I'm sorry, your characterization of RIRs as "single-purpose, relatively homogeneous"
organizations as contrasted to ICANN is faulty... We have ISPs, end-users, businesses,
civil society, law enforcement, academia, government ministries, etc. all attending, and have
discussions of many of the same issues that are dealt with in ICANN's DNS policy world
(privacy vs accuracy vs LEA access for Whois, issues of identifier equity and fairness
for developing economies, property rights vs community policy vs sovereignty, etc.)
The main difference is that such discussions take place on the main floor of our meetings,
where the points expressed are weighed by all participating based on their merits, rather
than being fully formed positions advocated between "constituencies", i.e. we utilize the
same approach as the IETF (where there are also a variety of attendees.) i.e. those
parts of the I* system that don't choose to separate the community into constituencies
will definitely will appear be more homogeneous from the outside.
ICANN's mission was actually supposed to be _coordination_ of policy development via
distinct supporting organizations; the increased complexity that it suffers is the result of
bringing that inside ICANN for DNS and the related creation of the various constituencies.
(There are also some pretty significant accountability aspects, since it is very difficult for
a Board to provide impartial oversight to policy development when also deciding policy,
but that's not complexity per se as much as conflict of role.)

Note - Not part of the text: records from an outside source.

Calculated properties

When layered LiCoO2 (R-3m) is calculated with r2SCAN+U, the shear modulus G is 105 GPa and the Young's modulus of elasticity is 260 GPa. Experiment gives it a shear modulus of 80 GPa (pulse-echo ultrasound) and a Young's modulus of 198 GPa (pulse-echo ultrasound).

When Mn4H7 (P21/m) is calculated with r2SCAN+rVV10, the shear modulus G is 44 GPa and the Young's modulus of elasticity is 110 GPa.

We ran r²SCAN on Hf3ZrBN3 (Pm-3m) and found that its shear modulus G is 175 GPa and its Young's modulus of elasticity is 425 GPa.

When the gallium aluminum phosphide GaAlP2 (P-4m2) is calculated with r²SCAN, the shear modulus G is 54 GPa and the Young's modulus of elasticity is 136 GPa.

We ran r²SCAN on the iron boride Fe3B4 (Immm) and found that its shear modulus G is 163 GPa and its Young's modulus of elasticity is 405 GPa.

We ran r2SCAN+rVV10 on RbTlSiS3 (C2/m) and found that its shear modulus G is 8 GPa and its Young's modulus of elasticity is 22 GPa.

We ran r²SCAN on Sc4GeS3 (I4/mmm) and found that its shear modulus G is 66 GPa and its Young's modulus of elasticity is 163 GPa.

When LuSnSbO6 (P312) is calculated with r²SCAN, the shear modulus G is 83 GPa and the Young's modulus of elasticity is 214 GPa.

We ran r2SCAN+U on the sodium cobalt fluoride Na5Co3F12 (P-62m) and found that its shear modulus G is 31 GPa and its Young's modulus of elasticity is 79 GPa.

When Mn13Fe2 (P-1) is calculated with r²SCAN, the shear modulus G is 60 GPa and the Young's modulus of elasticity is 146 GPa.

We ran r²SCAN on zabuyelite (Li2CO3) and found that its shear modulus G is 27 GPa and its Young's modulus of elasticity is 71 GPa.

We ran r²SCAN on TaRh6In5 intermetallic (Cmmm) and found that its shear modulus G is 69 GPa and its Young's modulus of elasticity is 184 GPa.

We ran r²SCAN on Zr3N (P6322) and found that its shear modulus G is 66 GPa and its Young's modulus of elasticity is 171 GPa.

We ran r²SCAN on the barium zirconium oxide BaZr2O5 (C2/m) and found that its shear modulus G is 54 GPa and its Young's modulus of elasticity is 141 GPa.

We ran r2SCAN+rVV10 on the scandium gallium oxide Sc4Ga4O11 (P1) and found that its shear modulus G is 74 GPa and its Young's modulus of elasticity is 190 GPa.

We ran r²SCAN on Sr2Au3Zn2 intermetallic (Cmcm) and found that its shear modulus G is 20 GPa and its Young's modulus of elasticity is 54 GPa.

When Sr4In3 intermetallic (C2/c) is calculated with r²SCAN, the shear modulus G is 15 GPa and the Young's modulus of elasticity is 37 GPa.

When face-centered cubic Ir is calculated with r²SCAN, the shear modulus G is 239 GPa and the Young's modulus of elasticity is 593 GPa. Experimentally, Ir (Fm-3m) has a shear modulus of 210 GPa (fcc, 298 K, annealed) and a Young's modulus of 528 GPa.

When MgB (R-3m) is calculated with r2SCAN+rVV10, the shear modulus G is 66 GPa and the Young's modulus of elasticity is 162 GPa.

We ran r²SCAN on Mg2MnGa3 (R-3m) and found that its shear modulus G is 44 GPa and its Young's modulus of elasticity is 108 GPa.

We ran r²SCAN on ZnAlAsS (Pmn21) and found that its shear modulus G is 40 GPa and its Young's modulus of elasticity is 101 GPa.

When La7Pt5 intermetallic (C2/m) is calculated with r²SCAN, the shear modulus G is 15 GPa and the Young's modulus of elasticity is 41 GPa.

We ran r²SCAN on the lithium barium yttrium telluride LiBaYTe3 (Cmcm) and found that its shear modulus G is 18 GPa and its Young's modulus of elasticity is 46 GPa.

When Ga8SiO14 (Pmc21) is calculated with r²SCAN, the shear modulus G is 51 GPa and the Young's modulus of elasticity is 130 GPa.

When Ti2Nb2C3 (R-3m) is calculated with r²SCAN, the shear modulus G is 154 GPa and the Young's modulus of elasticity is 382 GPa.

When BaNi2Cu3 (Cmcm) is calculated with r²SCAN, the shear modulus G is 35 GPa and the Young's modulus of elasticity is 92 GPa.

We ran r²SCAN on the copper cobalt indium sulfide CuCo4InS8 (F-43m) and found that its shear modulus G is 55 GPa and its Young's modulus of elasticity is 143 GPa.

We ran r²SCAN on AcCdIn intermetallic (C2/m) and found that its shear modulus G is 30 GPa and its Young's modulus of elasticity is 75 GPa.

We ran r²SCAN on the indium titanium sulfide InTi4S8 (F-43m) and found that its shear modulus G is 32 GPa and its Young's modulus of elasticity is 83 GPa.

When Rb2Zn3SiP4 (C222) is calculated with r2SCAN+rVV10, the shear modulus G is 24 GPa and the Young's modulus of elasticity is 61 GPa.

We ran r²SCAN on the calcium silicide Ca5Si3 (I4/mcm) and found that its shear modulus G is 31 GPa and its Young's modulus of elasticity is 75 GPa.

We ran r²SCAN on Zr2Ir3In2 intermetallic (R-3m) and found that its shear modulus G is 55 GPa and its Young's modulus of elasticity is 149 GPa.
## MgPbS<sub>2</sub> (P3m1, No. 156)
rev-vdW-DF2 results
calculated bandgap energy: 1.10 eV

## GePt<sub>4</sub>Si (P-6m2, No. 187)
DFT (r2SCAN) results
formation energy: -0.32 eV atom⁻¹

## 2H-AlCuO<sub>2</sub> (P6<sub>3</sub>/mmc, No. 194), at 4 GPa
DFT (PBE) results
direction-averaged optical dielectric constant: 5.731
experiment: AlCuO2 (R-3m) at ambient pressure: electronic permittivity = 3.6 (single crystal, along c, refractive index from interference fringes)

## 19H-CSi, +1% biaxial strain in the (10-10) plane, other dimensions held
GFN1-xTB (tight binding) results
calculated bandgap energy: 2.25 eV
experiment: unstrained CSi (6H, P63mc): band gap = 2.86 eV (298 K, indirect)

## TaSe2 (R-3m), on the lattice of TaS2
PBE+D3(BJ) results
mean density of states in a window of roughly ±0.2 eV centred on E<sub>F</sub>: 0.484 states/eV per atom
avg. Fermi velocity v<sub>F</sub>: 6.021 10⁵ m/s

## C<sub>2</sub>Mo<sub>3</sub>N<sub>2</sub>Nb (Pm, No. 6)
DFT (LDA) results
volume: 10.1 Å³ per atom

## Hf<sub>2</sub>O<sub>9</sub>Pb<sub>3</sub>Sn (P4/mmm, No. 123)
DFT (PBEsol) results
formation energy: -2.25 eV atom⁻¹

## AlGaInP<sub>3</sub> (P3m1, No. 156), -2.25% uniaxial strain along [1-100], other dimensions held
GW (G₀W₀@PBE) results
calculated lowest direct bandgap: 1.688 eV

## Au<sub>3</sub>CuSn<sub>4</sub> (P-3m1, No. 164), +1% biaxial strain in the (0001) plane
DFT (PBE) results
unit-cell edge length a: 4.403 Å
lattice parameter c: 10.93 Å
crystallographic density D<sub>x</sub>: 10.22 g/cm3
average nearest-neighbor distance: 2.768 Å
minimum first-shell coordination distance d<sub>min</sub> of Sn: 2.817 Å
d<sub>max</sub> from Sn to its first coordination shell: 2.922 Å

## calcite-type BO<sub>3</sub>V
CHGNet 0.3.0 (machine-learned potential) results
volume: 9.4 Å³ per atom
experiment: volume = 8.64 Å³/atom (diffraction)

## TiNbCo4 (Pmma), +0.8% biaxial strain in the (010) plane
DFT (PBEsol) results
remark: doubtful
net magnetic moment μ: 0.25 μ_B/atom

## CoNi<sub>4</sub>Si<sub>10</sub> (R-3m, No. 166), at 6 GPa
DFT (PBEsol) results
unit-cell edge length a: 3.750 Å
lattice parameter c: 45.93 Å
crystallographic density D<sub>x</sub>: 5.116 g/cm3
average nearest-neighbor distance: 2.278 Å
minimum first-shell coordination distance d<sub>min</sub> of Si: 2.240 Å
d<sub>max</sub> from Si to its first coordination shell: 2.645 Å

## NNb<sub>2</sub>Si (P4/mmm, No. 123)
DFT (PBE) results
bulk modulus B: 193 GPa

## TaS2 (R-3m)
r2SCAN+rVV10 results
volume: 19.9 Å³ per atom
experiment: TaS2 (Fmm2): volume = 35.06 Å³/atom (diffraction)

## Fe<sub>2</sub>O<sub>6</sub>Rb (Fd-3m, No. 227)
DFT (PBEsol) results
volume: 12.3 Å³ per atom

## AlCa<sub>2</sub>O<sub>6</sub>Ta (P4/mmm, No. 123)
mBJ results
hole effective mass m<sub>h</sub>* harmonically averaged over directions: 1.387 m0

## AgH<sub>4</sub>O<sub>4</sub>Sb (P2/m, No. 10)
SevenNet-l3i5+D3(BJ) (machine-learned potential) results
volume: 10.5 Å³ per atom

## Co<sub>4</sub>Fe<sub>2</sub>InSb (R-3m, No. 166), +4.5% shear strain between [11-20] and [1-100]
DFT (PBE) results
average nearest-neighbor distance: 2.530 Å
minimum first-shell coordination distance d<sub>min</sub> of Fe: 2.502 Å
d<sub>max</sub> from Fe to its first coordination shell: 3.070 Å

## elpasolite Cs2NaScBr6 (Fm-3m)
hybrid DFT (HSE06) results
calculated lowest direct bandgap: 4.624 eV

## Al<sub>2</sub>O<sub>6</sub>SrZr (P4/mmm, No. 123)
rigid-ion Morse (force field) results
Voigt–Reuss–Hill shear modulus: 86.71 GPa
E<sub>VRH</sub>: 228.2 GPa
C11: 263.4 GPa
C12: 212.3 GPa
C13: 142.0 GPa
C33: 336.2 GPa

## Sc4GaAl3N8 (Pm), +1% uniaxial strain along [100]
PET-OMAD-S (machine-learned potential) results
energy relative to the unstrained structure: 1.194 meV per atom
axial stress under uniaxial loading (tensile positive): 3.851 GPa

## GeO<sub>6</sub>Te<sub>2</sub> (P2<sub>1</sub>/c, No. 14)
HSE06@PBE results
calculated bandgap energy: 5.46 eV

## AgAuCoO<sub>2</sub> (C2/c, No. 15)
PBE+U results
volume: 17.2 Å³ per atom

## IrMoSi (F-43m, No. 216), on the lattice of MoCoSi
DFT (r2SCAN) results
remark: doubtful
avg. Fermi velocity v<sub>F</sub>: 4.622 10⁵ m/s

## stishovite (O<sub>2</sub>Si) (P4<sub>2</sub>/mnm, No. 136)
revPBE results
calculated lowest direct bandgap: 5.064 eV
experiment: optical gap = 8.75 eV (single crystal, 290 K, optical absorption threshold)

## InGaTe2 (P-6m2)
r2SCAN+D4 results
remark: doubtful: it includes the strain energy of another functional's geometry
formation energy: -0.42 eV atom⁻¹

## AlGaO<sub>3</sub> (R3c, No. 161), +1.2% biaxial strain in the (0001) plane
DFT (r2SCAN) results
volume: 9.2 Å³ per atom

## murdochite-type MnNi<sub>6</sub>O<sub>8</sub>, -0.5% uniaxial strain along [110]
DFT (PBE) results
remark: not the ground state
calculated bandgap energy: 0.00 eV

## Pt2GeSi (Pmc21), -0.75% uniaxial strain along [010]
DFT (LDA) results
volume: 15.2 Å³ per atom

## WP (P-6m2), +3% biaxial strain in the (0001) plane
PET-OMat-S (machine-learned potential) results
energy relative to the unstrained structure: 30.09 meV per atom
⟨σ<sub>∥</sub>⟩ (tension positive): 10.42 GPa

## MoO<sub>4</sub>Sr<sub>2</sub> (I4/mmm, No. 139), on the lattice of Sr2VO4
DFT (PBE) results
mean density of states in a window of roughly ±0.2 eV centred on E<sub>F</sub>: 0.305 states/eV per atom

## GeMo2SnTe6 (R3)
PBE+D2 results
mean density of states in a window of roughly ±0.2 eV centred on E<sub>F</sub>: 0.434 states/eV per atom
degree of spin polarisation around E<sub>F</sub>: 73.28 %
maximum site-projected spin moment: 1.777 μ_B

> Where we may differ is whether ICANN becoming a membership organization is the way to go. Structuring the membership so as to achieve reasonable balance, and checks-and-balances mechanisms, between disparate entities is likely to land very close to where ICANN is now, or a foreseeable step of evolution. Reducing the extortion power of non-committed entities may require quite elaborate rules, tons of work, and very little ROI for the effort as well - in that you may not end up very far from where we are now.
> I don't think anyone is fundamentally opposed to see an exploration of these redesign options but only few are actually going to give it a go.
Start small: provide a removal mechanism which can be invoked by a supermajority
of the supporting organizations/constituencies. Membership does not have to go to
each and every Internet user (although it certainly could); there are many membership
structures which recognize other organizations as their class of formal member, and
they do not require "elaborate rules" or "tons of work." Trying to make the perfect model
on day one should prevent initial high-ROI steps to address the problem. Some would
even argue that a formal membership isn't required, so long as there is some structure
for Board accountability even if solely to internal constituencies and with a very high bar.
> In the meantime a non-membership organization is what we have and in many ways it has far more features than bugs.
You should consider that the current lack of formal accountability of the Board to any defined
membership may be seen a fairly serious "bug" when it comes to ICANN and its suitability to
operate in the absence of some formal oversight mechanism. Whether all of the "features"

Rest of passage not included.